It was a very, very dangerous life. They were killed by Blackfoot Indians. They were killed by grizzly bears. And maybe most devastating of all, they were killed by Mother Nature.

These “rendezvous” were annual networking and sales fairs for the trappers – a chance to recover from months in the wilderness, sell their furs, drink and make merry while reconnecting with the outside world. As one trapper recalled, a rendezvous was all about “mirth, songs, dancing, shouting, trading… yarns, frolic… with all sorts of extravagances that white men or Indians could invent.”

Joseph Meek, being a brash and gregarious type of guy, thrived during these gatherings, beginning his ascent to a figure of American folklore. He was famed for his ability to tell a story, turning his near-lethal adventures in the forests into the stuff of grown-up fairy tales.
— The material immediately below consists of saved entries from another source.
Surrogate-model predictions for known or invented materials (not calculations):

[ML-DFT-r2SCAN] AuTi in contact with a-SiO2 (remark: a learned potential made the glass; this method failed a lab check): effective work function = 4.13 eV
[ML-DFT-r2SCAN] crystalline WZrN2 in contact with a-HfO2, with 2 O/nm² at the interface (remark: a learned potential made the glass; this method failed a lab check): effective work function = 4.62 eV
[ML-DFT-r2SCAN] crystalline Ti3MoC4 in contact with a-HfO2, with 4.5 O/nm² at the interface (remark: a learned potential made the glass; this method failed a lab check): effective work function = 3.85 eV
[ML-DFT-r2SCAN] MoSc on amorphous ZrO2 with 4.5 O/nm² between them (remark: a learned potential made the glass; this method failed a lab check): effective work function = 3.53 eV
[ML-DFT-r2SCAN] Re3Be in contact with a-HfSiO4, with 2 O/nm² at the interface (remark: a learned potential made the glass; this method failed a lab check): effective work function = 4.49 eV
[ML-DFT-r2SCAN] crystalline Ti3Ni in contact with a-HfO2, with 4.5 O/nm² at the interface (remark: a learned potential made the glass; this method failed a lab check): effective work function = 3.68 eV
[ML-DFT-r2SCAN] crystalline TaYN2 in contact with a-Al2O3, with 2 O/nm² at the interface (remark: a learned potential made the glass; this method failed a lab check): effective work function = 3.80 eV
[ML-DFT-r2SCAN] CuMg on amorphous HfO2 (remark: a learned potential made the glass; this method failed a lab check): effective work function = 3.35 eV
[ML-DFT-r2SCAN] NbV in contact with a-Al2O3, with 2 O/nm² at the interface (remark: a learned potential made the glass; this method failed a lab check): effective work function = 3.88 eV
[ML-DFT-r2SCAN] crystalline Mo3Ni in contact with a-Al2O3 (remark: a learned potential made the glass; this method failed a lab check): effective work function = 4.28 eV
[ML-DFT-r2SCAN] crystalline ZrPd on amorphous Al2O3 with 4.5 O/nm² between them (remark: a learned potential made the glass; this method failed a lab check): effective work function = 3.96 eV
[ML-DFT-r2SCAN] crystalline Ru3Al in contact with a-ZrO2 (remark: a learned potential made the glass; this method failed a lab check): effective work function = 4.34 eV
[ML-DFT-r2SCAN] crystalline W3TaC4 in contact with a-HfO2, with 2 O/nm² at the interface (remark: a learned potential made the glass; this method failed a lab check): effective work function = 4.82 eV
[ML-DFT-r2SCAN] crystalline YNb in contact with a-HfO2, with 7 O/nm² at the interface (remark: a learned potential made the glass; this method failed a lab check): effective work function = 3.32 eV
[ML-DFT-r2SCAN] AuSb on amorphous ZrO2 (remark: a learned potential made the glass; this method failed a lab check): effective work function = 4.55 eV
[ML-DFT-r2SCAN] Ti3Mn on amorphous SiO2 (remark: a learned potential made the glass; this method failed a lab check): effective work function = 3.70 eV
FrAm₂F₈ (C2/m) by ML-r2SCAN => estimated band gap 0.00 eV
V₃Ta₅ (Im3̄m) by ML-r2SCAN => estimated band gap 0.00 eV
CaY₂Si₃O₁₀ (P2₁/m) by ML-r2SCAN => estimated band gap 5.66 eV
RhIrZnGe (F-43m) by ML-r2SCAN => estimated band gap 0.00 eV
Ca₅Ti₃InAg₅ (P4/mmm) by ML-r2SCAN => estimated band gap 0.00 eV
Ag₂Se₃ (Fdd2) by ML-r2SCAN+rVV10 => estimated band gap 0.13 eV
Na2Li3Co5As5 (Cmcm) by ML-rev-vdW-DF2 => estimated band gap 0.00 eV
Li₂Mo₂PdS₂O₁₄ (Pbam) by ML-r2SCAN+rVV10 => estimated band gap 1.49 eV
LaGaSn2 (I4/mmm) by ML-r2SCAN => estimated band gap 0.00 eV
Y13Zr2Sc6Co2 (Amm2) by ML-PBEsol => estimated band gap 0.00 eV
Pt3HfSn2 (Pmma) by ML-r2SCAN => estimated band gap 0.00 eV
Sc₂Ti₆TaN₉ (P1̄) by ML-r2SCAN => estimated band gap 0.00 eV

Within ML-DFT-r2SCAN, Sc₂Ti₄In₃C₃ (R-3m) is found to have a predicted band gap of 0.00 eV.
Sr2Fe2(PdO4)3F2 (P-1) was studied in ML-r2SCAN+U, where its incompressibility equals 96 GPa.
Within ML-DFT-HSE06, KScV₂O₇ (P2₁/c) is found to have a predicted band gap of 4.67 eV.
Within an ML model of the study of a defect (r2SCAN, against HSE06's band edges), interstitial H in Mg5Zn5Te6Se4 (P-4m2) (remark: further charges may be stable) is found to have a mid-gap defect formation energy in the most favourable chemical-potential limit of 1.68 eV.
Ra₉Zn₇Hg₂Te₁₈ (P4/nnc) was studied in ML-DFT-r2SCAN, where its isotopically pure average lattice thermal conductivity at 300 K (r2SCAN, BTE) equals 0.49 W/(m·K).
Within ML-DFT-HSE06, C₈H₄O₄Zn (P2₁/c) is found to have an optical permittivity ε_opt of 2.85.
Cu₄O(PO₄)₂ (Pnma) was studied in ML-DFT-r2SCAN, where its effective hole mass equals 10.3 mₑ.
CaIn₅(1 0 3) surface (I4/mmm) was studied in ML-DFT-r2SCAN, where its workfunction equals 3.80 eV.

ML estimates for materials that may not exist:

formula  space group  theory  T$_{vis}$ of a 10 nm film [%]
hexagonal Hf$_{4}$CuInN$_{2}$  P$\bar{6}$m2, hexagonal  ML-r2SCAN meta-GGA  26.9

Values estimated by a neural network (not simulated directly)

Compound	Symmetry	Method	Result
hexagonal Co4 Ga15 Li39 Ta2	P63mc	ML-DFT-r2SCAN	plasma frequency ωp 2.0 eV
orthorhombic Ge1 Mg3 Nb1 Pt2 Y2	Amm2	ML-DFT-r2SCAN	plasma frequency ωp 2.6 eV
monoclinic Au1 Cu2 Ir8	C2/m	ML-DFT-r2SCAN	plasma frequency ωp 3.7 eV
tetragonal Bi1 K1 Sb1 Zn1	I4/mmm	ML-DFT-r2SCAN	plasma frequency ωp 4.2 eV
monoclinic Pb2 Rh8 Se1	C2/m	ML-DFT-r2SCAN	plasma frequency ωp 2.8 eV
orthorhombic Au2 Ca6 Ni4 P3	Pbam	ML-DFT-r2SCAN	plasma frequency ωp 2.5 eV
trigonal Ni7 Re1	P3m1	ML-DFT-r2SCAN	plasma frequency ωp 3.0 eV
La4MnAlAg	P63/mmc	ML-DFT-r2SCAN	plasma frequency ωp 2.2 eV
tetragonal Al1 Nb5 Sc4	P4/mmm	ML-DFT-r2SCAN	plasma frequency ωp 3.5 eV
tetragonal Ag2 Au1 Zn1	P4/mmm	ML-r2SCAN, from the Fermi surface	average unscreened plasma frequency 8.5 eV
MgB2C	Amm2	ML-DFT-r2SCAN	plasma frequency ωp 3.8 eV
orthorhombic Fe6 Nb5 Zn1	Immm	ML-DFT-r2SCAN	plasma frequency ωp 2.7 eV
cubic C6 Fe20 Mo3	Fm-3m	ML-DFT-r2SCAN	plasma frequency ωp 2.1 eV
cubic Ru2 Ta1 Y1	Fm-3m	ML-DFT-r2SCAN	plasma frequency ωp 3.0 eV
cubic Ba2 Bi1 Ga1 O6	Fm-3m	ML-DFT-r2SCAN	plasma frequency ωp 1.0 eV
rhombohedral Co1 Ga1 Pt10 Zn4	R-3m	ML-DFT-r2SCAN	plasma frequency ωp 4.3 eV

Meek would recount his tussles with terrifying bears and his violent skirmishes with Native American warriors. Meek himself married Native women a number of times. One of his wives was called Umentucken, which meant Mountain Lamb. She was once taken captive by another tribe, causing Meek to launch a daring rescue mission in which he charged into the tribe’s camp like an “avenging spirit”, to quote an early biography.

Umentucken was herself a fierce fighter. According to one account, she got into a row with another trapper named O’Fallen, who accused her of freeing two prisoners he’d purchased from a Native tribe to use as virtual slaves. Arriving with a whip in hand to punish Umentucken, O’Fallen found himself facing the barrel of a gun.

“Coward,” she said. “You would whip the wife of Meek. He is not here to defend me, not here to kill you, but I shall do that for myself.” O’Fallen begged for his life, much to the amusement of the rest of the camp.

Umentucken was later attacked and killed by a rival tribe, and Meek would marry another Native American woman, called Virginia. Like other mountain men who defied convention by marrying Native women, he had to ignore the sneering contempt of racially sensitive urbanites of the time. But it was with her that he eventually made the transition from mountain man to settler and politician. As fashion tastes changed and the demand for fur nosedived, Meek moved out to what is modern-day Oregon. By lobbying US officials, including the US president himself, Meek played a vital role in the region becoming a US state.

In this way, his life encompassed the evolution of the modern United States itself – he was there to experience the most dangerous days of the frontier, and he was there to experience the taming of those wild lands, before passing away peacefully in 1875 to take his place among the folk heroes of that era.